* _WHAT YOU NEED TO DO_
In the forum excerpt about the engine injector problem, how many track hours did it take before something finally broke?
BEGIN TEXT PASSAGE
We will move the #3 injector, just to see what happens, but I don't really want to perform a 2-year test to destruction as my only move.


Quote:
Originally Posted by Joe Perez View Post
Given the amount of power you're making, and the amount of engine management you're using to do it, I can't say that I'm surprised by this.
No, the surprising part is that it takes 160 track hours for it to finally break something...

Quote:
Originally Posted by Joe Perez View Post
It's a 1.6, and I'm pretty sure that they didn't sneak a new ECU into the $500 budget, so I'm guessing batch.
Are 1.6 ECUs supposed to be batch? When we tested it by spinning the cam angle sensor, it fired sequentially. Does it go batch above a certain rpm?

Quote:
Originally Posted by Joe Perez View Post
The likelihood of an intermittent open-circuit fault occurring within the INJ harness itself, while not completely unimaginable, seems remote.
END TEXT PASSAGE
BEGIN DATA EXTRACT
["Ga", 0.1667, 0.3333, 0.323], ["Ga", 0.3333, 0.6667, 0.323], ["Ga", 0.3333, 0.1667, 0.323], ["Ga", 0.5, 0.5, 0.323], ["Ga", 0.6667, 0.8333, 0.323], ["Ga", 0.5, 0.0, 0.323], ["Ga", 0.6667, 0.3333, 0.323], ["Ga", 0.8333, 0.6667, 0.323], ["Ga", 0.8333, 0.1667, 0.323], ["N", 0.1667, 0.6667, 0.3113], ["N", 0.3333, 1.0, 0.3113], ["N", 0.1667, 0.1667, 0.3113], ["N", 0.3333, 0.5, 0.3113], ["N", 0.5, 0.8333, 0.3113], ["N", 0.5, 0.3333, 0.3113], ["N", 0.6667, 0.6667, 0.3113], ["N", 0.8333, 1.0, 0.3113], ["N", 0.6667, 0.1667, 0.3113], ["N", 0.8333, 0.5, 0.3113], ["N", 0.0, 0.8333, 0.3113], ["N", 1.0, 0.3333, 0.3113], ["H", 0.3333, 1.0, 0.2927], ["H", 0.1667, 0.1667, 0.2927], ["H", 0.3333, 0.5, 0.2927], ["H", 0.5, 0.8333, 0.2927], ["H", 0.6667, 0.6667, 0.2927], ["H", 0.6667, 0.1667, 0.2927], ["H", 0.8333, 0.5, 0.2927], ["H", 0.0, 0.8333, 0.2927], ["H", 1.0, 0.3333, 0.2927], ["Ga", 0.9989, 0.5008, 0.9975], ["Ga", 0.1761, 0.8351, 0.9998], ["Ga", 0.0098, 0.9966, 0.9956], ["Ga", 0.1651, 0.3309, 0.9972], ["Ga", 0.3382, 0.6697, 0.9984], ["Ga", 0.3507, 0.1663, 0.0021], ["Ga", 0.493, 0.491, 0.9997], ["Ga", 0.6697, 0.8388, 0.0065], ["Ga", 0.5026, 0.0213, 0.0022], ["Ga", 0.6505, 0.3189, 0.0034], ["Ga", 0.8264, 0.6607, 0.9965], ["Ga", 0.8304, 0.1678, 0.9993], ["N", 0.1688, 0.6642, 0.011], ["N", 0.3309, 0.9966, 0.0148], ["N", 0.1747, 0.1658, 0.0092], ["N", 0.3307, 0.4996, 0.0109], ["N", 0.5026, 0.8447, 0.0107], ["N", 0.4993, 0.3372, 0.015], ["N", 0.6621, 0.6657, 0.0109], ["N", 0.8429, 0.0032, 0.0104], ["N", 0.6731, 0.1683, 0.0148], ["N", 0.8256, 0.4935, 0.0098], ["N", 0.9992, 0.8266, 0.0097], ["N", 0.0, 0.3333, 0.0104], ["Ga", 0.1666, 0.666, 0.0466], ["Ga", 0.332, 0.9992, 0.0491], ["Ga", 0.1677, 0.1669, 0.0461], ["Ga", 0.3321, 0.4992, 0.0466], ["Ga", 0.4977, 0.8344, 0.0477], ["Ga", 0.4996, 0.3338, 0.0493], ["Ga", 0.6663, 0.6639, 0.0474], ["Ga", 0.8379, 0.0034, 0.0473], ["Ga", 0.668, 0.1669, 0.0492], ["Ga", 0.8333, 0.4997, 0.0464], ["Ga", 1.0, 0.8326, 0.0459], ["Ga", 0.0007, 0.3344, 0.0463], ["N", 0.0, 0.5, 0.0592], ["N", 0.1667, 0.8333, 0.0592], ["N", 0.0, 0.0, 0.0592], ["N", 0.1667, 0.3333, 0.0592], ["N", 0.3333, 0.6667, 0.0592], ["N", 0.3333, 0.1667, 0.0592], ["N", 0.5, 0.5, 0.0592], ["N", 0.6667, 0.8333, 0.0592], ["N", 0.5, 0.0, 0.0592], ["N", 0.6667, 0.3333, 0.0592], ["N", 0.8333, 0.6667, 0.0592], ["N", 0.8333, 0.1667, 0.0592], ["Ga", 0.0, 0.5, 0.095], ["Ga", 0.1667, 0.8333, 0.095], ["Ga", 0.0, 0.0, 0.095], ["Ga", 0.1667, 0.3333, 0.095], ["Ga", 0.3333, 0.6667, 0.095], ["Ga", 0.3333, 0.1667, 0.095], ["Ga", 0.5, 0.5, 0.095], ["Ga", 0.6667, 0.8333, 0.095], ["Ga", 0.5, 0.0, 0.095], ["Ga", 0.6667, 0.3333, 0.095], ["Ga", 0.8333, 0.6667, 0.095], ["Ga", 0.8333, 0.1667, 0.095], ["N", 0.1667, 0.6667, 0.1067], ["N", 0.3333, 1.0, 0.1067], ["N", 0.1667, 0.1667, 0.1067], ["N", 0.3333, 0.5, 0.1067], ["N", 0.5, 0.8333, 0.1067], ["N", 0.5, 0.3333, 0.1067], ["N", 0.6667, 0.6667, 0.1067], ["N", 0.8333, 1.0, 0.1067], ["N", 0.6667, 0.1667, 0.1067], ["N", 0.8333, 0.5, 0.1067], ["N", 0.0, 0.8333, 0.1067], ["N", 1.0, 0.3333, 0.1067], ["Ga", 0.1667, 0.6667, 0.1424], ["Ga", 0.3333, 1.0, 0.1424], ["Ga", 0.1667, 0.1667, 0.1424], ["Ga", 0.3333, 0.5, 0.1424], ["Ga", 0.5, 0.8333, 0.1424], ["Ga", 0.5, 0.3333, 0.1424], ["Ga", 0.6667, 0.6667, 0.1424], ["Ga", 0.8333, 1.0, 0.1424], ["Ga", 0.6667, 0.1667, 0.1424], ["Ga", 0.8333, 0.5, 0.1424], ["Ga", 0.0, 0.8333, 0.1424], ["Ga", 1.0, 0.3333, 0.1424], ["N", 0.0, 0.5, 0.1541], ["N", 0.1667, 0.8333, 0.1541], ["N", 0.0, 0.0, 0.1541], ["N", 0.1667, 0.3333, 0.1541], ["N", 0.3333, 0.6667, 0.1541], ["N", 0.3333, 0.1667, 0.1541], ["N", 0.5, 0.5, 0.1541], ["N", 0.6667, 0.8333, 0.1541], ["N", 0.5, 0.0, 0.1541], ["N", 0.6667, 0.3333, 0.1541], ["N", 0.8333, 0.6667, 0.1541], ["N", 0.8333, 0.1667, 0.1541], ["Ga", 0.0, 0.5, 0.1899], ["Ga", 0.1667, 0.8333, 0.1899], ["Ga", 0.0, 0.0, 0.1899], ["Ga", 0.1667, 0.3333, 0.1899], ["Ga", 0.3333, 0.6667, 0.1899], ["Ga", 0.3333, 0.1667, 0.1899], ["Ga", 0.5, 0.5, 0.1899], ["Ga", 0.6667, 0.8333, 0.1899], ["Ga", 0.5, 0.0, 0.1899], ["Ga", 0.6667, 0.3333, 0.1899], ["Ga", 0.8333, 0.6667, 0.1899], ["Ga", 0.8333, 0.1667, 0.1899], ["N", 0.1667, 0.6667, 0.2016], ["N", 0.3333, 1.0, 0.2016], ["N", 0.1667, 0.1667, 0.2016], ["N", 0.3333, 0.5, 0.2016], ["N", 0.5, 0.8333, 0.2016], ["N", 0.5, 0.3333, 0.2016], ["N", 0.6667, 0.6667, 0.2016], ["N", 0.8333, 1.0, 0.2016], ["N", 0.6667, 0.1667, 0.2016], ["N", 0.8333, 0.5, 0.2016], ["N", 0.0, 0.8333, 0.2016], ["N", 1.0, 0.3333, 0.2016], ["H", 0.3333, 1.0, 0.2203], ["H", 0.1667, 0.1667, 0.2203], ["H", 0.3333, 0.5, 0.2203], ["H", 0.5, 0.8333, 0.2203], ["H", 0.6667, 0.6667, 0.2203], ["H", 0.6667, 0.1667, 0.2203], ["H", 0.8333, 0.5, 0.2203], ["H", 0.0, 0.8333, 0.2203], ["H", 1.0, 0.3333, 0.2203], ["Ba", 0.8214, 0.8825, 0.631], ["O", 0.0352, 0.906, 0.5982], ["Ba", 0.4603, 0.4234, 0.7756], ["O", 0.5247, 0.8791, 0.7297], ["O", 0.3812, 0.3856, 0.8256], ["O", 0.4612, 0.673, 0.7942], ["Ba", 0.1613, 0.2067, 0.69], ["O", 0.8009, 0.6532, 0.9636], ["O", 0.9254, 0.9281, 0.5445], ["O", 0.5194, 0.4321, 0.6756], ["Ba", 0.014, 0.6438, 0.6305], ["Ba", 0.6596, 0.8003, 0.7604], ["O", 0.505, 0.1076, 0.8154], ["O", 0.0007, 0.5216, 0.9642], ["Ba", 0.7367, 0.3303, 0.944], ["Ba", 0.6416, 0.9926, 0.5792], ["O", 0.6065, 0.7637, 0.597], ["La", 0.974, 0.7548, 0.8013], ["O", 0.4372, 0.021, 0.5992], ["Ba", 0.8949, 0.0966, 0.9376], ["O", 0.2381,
END DATA EXTRACT
BEGIN DATA EXTRACT
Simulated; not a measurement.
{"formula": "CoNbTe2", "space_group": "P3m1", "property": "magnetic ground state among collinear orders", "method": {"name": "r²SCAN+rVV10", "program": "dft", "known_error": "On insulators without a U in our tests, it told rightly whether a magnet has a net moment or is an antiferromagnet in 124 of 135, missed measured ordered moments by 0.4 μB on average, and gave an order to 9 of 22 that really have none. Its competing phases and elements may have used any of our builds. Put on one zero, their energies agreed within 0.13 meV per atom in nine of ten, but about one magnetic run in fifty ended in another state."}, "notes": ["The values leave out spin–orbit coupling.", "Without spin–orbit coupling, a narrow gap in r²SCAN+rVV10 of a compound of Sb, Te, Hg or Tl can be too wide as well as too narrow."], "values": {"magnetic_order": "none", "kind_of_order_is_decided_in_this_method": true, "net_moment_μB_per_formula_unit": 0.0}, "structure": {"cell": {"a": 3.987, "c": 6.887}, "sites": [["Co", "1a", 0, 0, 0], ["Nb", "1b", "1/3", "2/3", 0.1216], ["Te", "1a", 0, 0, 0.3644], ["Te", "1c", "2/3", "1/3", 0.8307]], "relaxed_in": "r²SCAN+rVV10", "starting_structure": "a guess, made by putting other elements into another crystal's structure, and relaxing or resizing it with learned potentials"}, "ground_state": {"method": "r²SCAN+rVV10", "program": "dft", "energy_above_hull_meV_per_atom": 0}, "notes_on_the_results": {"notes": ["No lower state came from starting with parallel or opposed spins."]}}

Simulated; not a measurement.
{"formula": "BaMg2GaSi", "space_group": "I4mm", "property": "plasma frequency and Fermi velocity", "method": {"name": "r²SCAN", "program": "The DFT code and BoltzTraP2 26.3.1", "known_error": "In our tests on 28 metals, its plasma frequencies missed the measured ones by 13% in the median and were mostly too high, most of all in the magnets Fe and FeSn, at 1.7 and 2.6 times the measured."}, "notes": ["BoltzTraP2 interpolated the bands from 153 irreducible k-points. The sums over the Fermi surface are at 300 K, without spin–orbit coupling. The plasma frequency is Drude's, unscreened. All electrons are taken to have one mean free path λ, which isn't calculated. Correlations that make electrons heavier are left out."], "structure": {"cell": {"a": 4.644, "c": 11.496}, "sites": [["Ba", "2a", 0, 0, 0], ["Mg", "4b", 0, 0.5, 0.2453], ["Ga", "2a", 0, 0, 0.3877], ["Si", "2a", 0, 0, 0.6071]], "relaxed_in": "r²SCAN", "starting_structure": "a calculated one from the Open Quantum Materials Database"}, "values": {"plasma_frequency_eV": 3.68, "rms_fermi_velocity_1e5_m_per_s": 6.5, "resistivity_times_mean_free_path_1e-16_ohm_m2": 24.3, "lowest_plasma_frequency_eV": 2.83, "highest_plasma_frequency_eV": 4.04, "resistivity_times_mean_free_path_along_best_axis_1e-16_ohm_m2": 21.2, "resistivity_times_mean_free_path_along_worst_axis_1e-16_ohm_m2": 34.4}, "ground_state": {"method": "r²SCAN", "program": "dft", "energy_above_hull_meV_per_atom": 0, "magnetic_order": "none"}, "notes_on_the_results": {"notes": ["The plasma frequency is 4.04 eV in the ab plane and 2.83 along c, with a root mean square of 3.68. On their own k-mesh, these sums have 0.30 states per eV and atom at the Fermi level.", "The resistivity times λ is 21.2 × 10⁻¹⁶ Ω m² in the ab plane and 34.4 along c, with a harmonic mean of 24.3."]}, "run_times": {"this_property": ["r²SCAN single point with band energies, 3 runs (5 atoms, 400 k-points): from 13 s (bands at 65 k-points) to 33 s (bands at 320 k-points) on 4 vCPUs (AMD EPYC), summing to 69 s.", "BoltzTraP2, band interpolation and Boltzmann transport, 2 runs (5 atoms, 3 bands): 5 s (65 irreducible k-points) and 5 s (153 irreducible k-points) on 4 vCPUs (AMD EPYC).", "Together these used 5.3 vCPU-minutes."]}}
END DATA EXTRACT
* _RESPONSE_
160 track hours.